A hat-tip to Hettie D. because that blog is where I was introduced to this documentary. Hettie highly recommended “watching this movie to all my friends who ask me “how Russian people feel about what’s going on”. There are English subtitles.”
This is a feature length video, however, so you should probably bookmark the video for when you have some time to be engaged with it. The documentary was directed by Russian journalist and independent filmmaker Andrey Loshak. The documentary was produced for Current Time. For the hyper-partisan amongst us, yes: Current Time is a project of Radio Free Europe / Radio Liberty and I’m just fine with that. If you are not then you probably ought to watch the documentary, but I won’t argue.
I left this documentary with some observations that are difficult to write about, mainly because anyone reading what I have to say before watching the documentary will likely be misled regarding its content. This is, in essence, a love story that follows several families who span the Ukraine / Russia divide. It is about the fear, anger and bewilderment that comes when someone you intimately know and love becomes repugnantly alien in an existentially fraught situation.
And that fraught situation is the “politics by other means” of Russia’s war in Ukraine.

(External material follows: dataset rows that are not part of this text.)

First-principles data

* InAl3PSb3 (Pmm2): DSH calculated smallest valence-to-conduction band gap at the same k-point 1.054 eV
* SiPH6F (R3m, #160): rev-vdW-DF2 calculated smallest valence-to-conduction band gap at the same k-point 4.811 eV
* AuTlSe (Cmcm, #63), in the KAuSe lattice: HSE06 calculated smallest valence-to-conduction band gap at the same k-point 0.906 eV
* Ba2Cu2Cd2Te5 (P1), at 1 GPa: r2SCAN calculated smallest valence-to-conduction band gap at the same k-point 1.299 eV
* BiPbRb (P63mc, #186): evGW0@PBEsol calculated smallest valence-to-conduction band gap at the same k-point 0.484 eV
* Pb4S2SeTe (I-42m, #121): HSEsol calculated smallest valence-to-conduction band gap at the same k-point 0.976 eV, mh* (harmonic average over directions) 0.532 m_0
* Bi2Ba5O2 (P4/mmm, #123): HSE06 calculated smallest valence-to-conduction band gap at the same k-point 0.772 eV
* Hg2Cs2Br2I3Cl (Pm, #6), under uniaxial strain of -0.8% in the [001] direction: GW (G0W0@HSE06) calculated smallest valence-to-conduction band gap at the same k-point 4.372 eV
* TlCs2Cl3 (Immm, #71): rSCAN calculated smallest valence-to-conduction band gap at the same k-point 4.510 eV
* dimercury difluoride (I4/mmm, #139): evGW0@PBEsol calculated smallest valence-to-conduction band gap at the same k-point 4.229 eV
* ZrGeSiN4 (Imma, #74): PBEsol calculated smallest valence-to-conduction band gap at the same k-point 0.414 eV
* Na6O2ClBr (Cmmm, #65): HSE06 calculated smallest valence-to-conduction band gap at the same k-point 3.325 eV
* Pt4SnS7Se3 (P3m1, #156), 1.5 GPa: GFN1-xTB (tight binding) (remark: doubtful: the gap is so narrow that the bands may be crossed or inverted) calculated smallest valence-to-conduction band gap at the same k-point 0.560 eV
* AlCuSiTe4 (I-4, #82), ε_biax = -1% in the (001) plane: r2SCAN calculated smallest valence-to-conduction band gap at the same k-point 1.599 eV
* C23H25NO4 (P-1, #2), 2 GPa: HISS calculated smallest valence-to-conduction band gap at the same k-point 2.808 eV
* CH3Cl (Cmc21, #36), 3 GPa: r2SCAN+rVV10 calculated smallest valence-to-conduction band gap at the same k-point 6.344 eV
* AlIn5As2P4 (P1, #1), ε_biax = -0.5% in the (010) plane: HSE06 calculated smallest valence-to-conduction band gap at the same k-point 1.547 eV, mh* (harmonic average over directions) 0.236 m_0, strain energy per atom 0.484 meV atom⁻¹, average in-plane stress (tensile positive) -0.601 GPa
* Y6SiC2I6 (C2/m): HSE06+D3(BJ) calculated smallest valence-to-conduction band gap at the same k-point 1.160 eV
* Hg2Zn2SSe3 (R3m): HSE06 calculated smallest valence-to-conduction band gap at the same k-point 0.590 eV
* ZnMgSi2O6 (P3m1, #156): r2SCAN calculated smallest valence-to-conduction band gap at the same k-point 1.864 eV
* WTeO6 (Cmmm): PBE0@PBE calculated smallest valence-to-conduction band gap at the same k-point 3.572 eV
* TiPbAs2O8 (C2/m, #12), in the BaTiAs2O8 lattice: DD-PBE0 calculated smallest valence-to-conduction band gap at the same k-point 4.846 eV, median ħω of optical transitions 9.207 eV
* TiHf2S6 (P-31m, #162): PBEsol+SOC calculated smallest valence-to-conduction band gap at the same k-point 0.981 eV
* Ti3PbO7 (P21/m, #11), under uniaxial strain of -2% in the [100] direction: HSEsol calculated smallest valence-to-conduction band gap at the same k-point 3.584 eV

First-principles data

At the PBEsol level, Si: silicon with 2 Pt and 2 H added, in charge state −2, structure 56c6e4 shows an E − E_start of 0.13 eV.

DFT results

1. HfSn2S4Se2, sheet: HSE06@PBE (remark: doubtful) ionisation energy 6.88 eV
2. thallium monobromide (TlBr), sheet: DFT (LDA) ionisation energy 5.43 eV
3. ordered BaSn₀.₅Ge₀.₅S₂, sheet: DFT-PBE (remark: doubtful) ionisation energy 2.76 eV
4. vanadium(IV) sulfide (VS₂), sheet, fixed NbS₂ cell: DFT-PBE ionisation energy 5.92 eV
5. diarsenic triselenide (As₂Se₃), sheet, +2.4% uniaxial strain along the shortest lattice vector, other dimensions fixed: WC ionisation energy 5.28 eV
6. ordered W₀.₅Mo₀.₅S₂, sheet, under an in-plane biaxial strain of +1%: DFT-r2SCAN ionisation energy 5.95 eV
7. NiO2, sheet, +1.5% biaxial strain in its plane: DFT-HSE06 (remark: doubtful: the step to a band edge, which was taken from another method's bands, may not hold here) ionisation energy 9.65 eV
8. mercury dibromide (HgBr₂), sheet: DFT-PBEsol ionisation energy 6.92 eV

Having been active in protesting the Vietnam war (among others), I found the documentary to be distressingly familiar. I leave doing a compare-and-contrast re: Vietnam and Ukraine to you, dear reader, but it’s worth pointing out that it is not at all clear how much the U.S. anti-war movement influenced government policy. Certainly it was a decisive influence on a good many political careers, but the war dragged on. I suspect whatever constraints the movement placed on actual policy was secondary to the disintegration of the U.S. military in Vietnam: the fragging, drug use, refusal of orders, not to mention the occasional racial conflict. There are stories suggesting something similar is happening to the Russian military in Ukraine, but the context is different… so who knows what will happen?